The WHO has recently called air pollution the 'single biggest environmental health risk', linking 'indoor and outdoor air pollution to around 7 million deaths a year – more than double previous estimates'. Of course, not all, even the majority, of these are linked to diesel emissions; but hundreds of thousands, perhaps millions, are, and VW has just added to these deaths whilst marketing its diesel cars as ‘green’ and contributing to environmental protection. Some chutzpah, to be sure, but hardly peculiar in the corporate world of greenwash.

Indignant governments have already, and will continue, to stand up to condemn and call VW to account, rhetorically at least. But therein lies another aspect of the corporate production of crime and harm – it generally proceeds with state collusion, even facilitation.

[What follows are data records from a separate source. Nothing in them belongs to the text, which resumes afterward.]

## gaseous MoS3⁺, doublet, rearranged, cation of: molybdenum trisulfide
ωB97X-D3(BJ) results
harmonic vibrational frequency of mode 1 of 6 (ascending order): 130 cm-1
harmonic vibrational frequency of mode 2 of 6 (ascending order): 137 cm-1
harmonic vibrational frequency of mode 3 of 6 (ascending order): 261 cm-1
harmonic vibrational frequency of mode 4 of 6 (ascending order): 382 cm-1
harmonic vibrational frequency of mode 5 of 6 (ascending order): 619 cm-1
harmonic vibrational frequency of mode 6 of 6 (ascending order): 633 cm-1

## decomposition of surface-bound CHCHCHCHCHO to surface-bound CHCHCHCCHO and hydrogen adatom on Ir(111)
RPBE//rev-vdW-DF2 results
energy barrier for the surface reaction from the adsorbed initial state: 0.54 eV

## an adlayer of Cp on Al/Sc-terminated Al3Sc(111), 2.03 nm² cell
RPBE//rev-vdW-DF2 results
remark: not checked against measurements; the surface itself rearranges; at best metastable in rev-vdW-DF2; a forced packing, past saturation
mean energy of formation per adsorbate from CH4(g) and H2(g) at 3.9 per nm²: 6.77 eV

## oxygen interstitial defect in a-In-Ga-O, In/Ga = 1/2, at a site where it rests at charge 0 as a peroxide ion, with O bonded to Ga at 1.97 Å, Ga at 1.99 Å, and O bonded to Ga at 2.13 Å, In at 2.23 Å, Fermi level at the conduction band minimum, against ½O2
HISS results
remark: a learned potential made the glass; not checked against measurements, and a related check on crystals missed; a single hole may be bound too weakly; one site in one model
E^f (q = -1): 0.29 eV

## non-crystalline InGaZnO4, O atom (bonded to 1 Ga and 2 Zn; 3.48 Å from the defect) at an O vacancy holding one H (charge -1; as H on metal; the missing O was bonded to 1 Ga and 2 Zn; nearest metals Ga at 1.8 Å, Zn at 2.1 Å, In at 2.5 Å, Zn at 3.0 Å and Zn at 3.4 Å)
HSE06 on r2SCAN geometries results
remark: such values missed their lab check; a learned potential made the glass; metals trap two of the electrons, and in HSE06 such forms are almost never as stable as charge +1; includes a lasting rearrangement of the glass
¹⁷O QCC (C_Q): 5.06 MHz

## amorphous In-Ga-Zn oxide (In:Ga:Zn = 3:1:1), O atom (bonded to 3 In and 1 Zn; 3.09 Å from the defect) at an O vacancy holding one H (charge -1; as H on metal; the missing O was bonded to 2 In and 1 Zn; nearest metals Ga at 1.1 Å, Zn at 1.8 Å, Zn at 2.0 Å, In at 3.3 Å and Zn at 3.4 Å)
HSE06 on r2SCAN geometries results
remark: such values missed their lab check; a learned potential made the glass; it may ionize in a larger cell; metals trap two of the electrons, and in HSE06 such forms are almost never as stable as charge +1
¹⁷O QCC (C_Q): 3.39 MHz

## H absorbed interstitially just under the (0001) surface of Ru, adsorbate density 10.5 H nm⁻² (6/cell), lowest-energy position of the weakest-bound atom for depths from 2.15 to 4.3 Å, remaining adsorbates on the surface
rev-vdW-DF2 results
max. host atom displacement (combined effect of all H in the cell): 0.07 Å
E_strain of the host lattice (whole cell, due to all H atoms): 0.20 eV

## NMe3 adsorbed on β-Si3N4(0001) with 6.0 F and 6.0 NH per nm², molecular adsorption, coverage 0.67 nm⁻²
r2SCAN+rVV10 results
remark: not checked against measurements
E_ads (negative for stable adsorption): -0.54 eV

## monoclinic HfO2 (P21/c), F on O's site next to N on O's site, charge -1, spin 1/2, on the O site with 4 Hf at a mean 2.20 Å and the O site with 3 Hf at a mean 2.08 Å, about C1 symmetry, nucleus: Hf with 7 O at 2.07 to 2.24 Å, 3.19 Å from the atom with the most spin
r2SCAN on HSE06 geometries results
net unpaired spin inside the atomic Voronoi polyhedron: 0.165 electrons

## the reaction PF3* → PF2* + F* on Ni/Si-terminated NiSi(111)
RPBE//rev-vdW-DF2 results
remark: not checked against measurements
reaction energy relative to isolated adsorbed species, without coadsorbate interactions: -1.11 eV

## reaction Rh(acac)* + H* → Rh* + Hacac* on Si-terminated MnP-type RhSi(011) (axes b < a < c), Hacac: acetylacetone (enol), acac: acetylacetonate
RPBE//rev-vdW-DF2 results
remark: the saddle is only one stage's, and another may be higher; the barrier may be far too high, as the path may not begin at the reactant's lowest pose; DFT didn't follow the whole path
activation energy E_a (reference: reactants adsorbed separately): 1.54 eV

## hydroxylated α-Al2O3(0001) slab carrying 15.3 bridging OH groups per square nanometer of surface, Si atom (in ClHSi; bonded to H and Cl, and to 2 O of the surface) of the adsorbed product of the step O-H* + O-SiHCl2* → (O)2SiHCl* + HCl (earlier: SiHCl3 binds at O-H and loses Cl as HCl), surface coverage 0.73 nm⁻²
PBEsol ΔSCF on r2SCAN+rVV10 geometries results
remark: its lab check passed, but had no case like this; the product may have lower forms
Si 2p3/2 XPS binding energy referred to the vacuum level of the surface before adsorption and calibrated to a single measured peak: 105.90 eV

## Sb(NMe2)3 adsorbed on bare Cu(111), molecular adsorption, coverage 1.14 nm⁻²
r2SCAN+rVV10 results
remark: this method missed its lab check
E_ads (negative for stable adsorption): -2.04 eV

## Mg + Cs system (two neutral atoms in free space), lowest-energy state found, with respect to the isolated atoms
scalar-relativistic PBE0 results
remark: not checked against measurements
pair interaction energy at an interatomic distance of 3 Å: 0.687 eV
pair interaction energy at an interatomic distance of 3.25 Å: 0.293 eV
pair interaction energy at an interatomic distance of 3.5 Å: 0.057 eV
pair interaction energy at an interatomic distance of 3.75 Å: -0.069 eV

## gaseous Ru(cymene)(tmm), cymene: p-cymene, tmm: trimethylenemethane
ωB97M-V//PBE0-D3(BJ) results
2S+1 of the ground state: 1

## RuAl (Pm-3m, #221), slip by 1/2[1-11] on (110), ε_⊥ = +3% (tension positive), energies as enthalpies at the resulting constant normal stress
PBEsol on r2SCAN geometries results
remark: not checked against measurements
unstable stacking fault energy γ_usf with in-plane relaxation also allowed: 816 mJ/m²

Governments had championed the development of diesel cars, often via subsidies and tax breaks; then-Chancellor Gordon Brown unveiled such support in the UK back in in 2001. In the same spirit, the European Investment Bank has granted loans worth around 4.6bn euros (£3.4bn) to Volkswagen since 1990. More generally, many western governments had offered significant financial support to car firms as part of their post-2008 drive towards economic recovery; for example, the US and UK provided various forms of assistance to the automobile industry, ‘including subsidies to firms and direct involvement in industry restructuring plans’, as well as varieties of car-scrapping schemes to increase sales. At the same time, albeit below the radar, European governments – notably France, Germany and the UK – had long lobbied the European Union to retain loopholes in emissions-tests. At the same time, regulators of such tests are often closely tied to industry – in the UK, Vehicle Certification Agency receives the bulk of its funding from the motor vehicle industry, through a fully marketised testing regime. In short, VW is a typical case of corporate harm production. And as a typical case, it is necessary to look beyond the surface level of ritual condemnation, to discern the hand of the state at work to maintain and support the criminality of the ‘free’, autonomous corporation.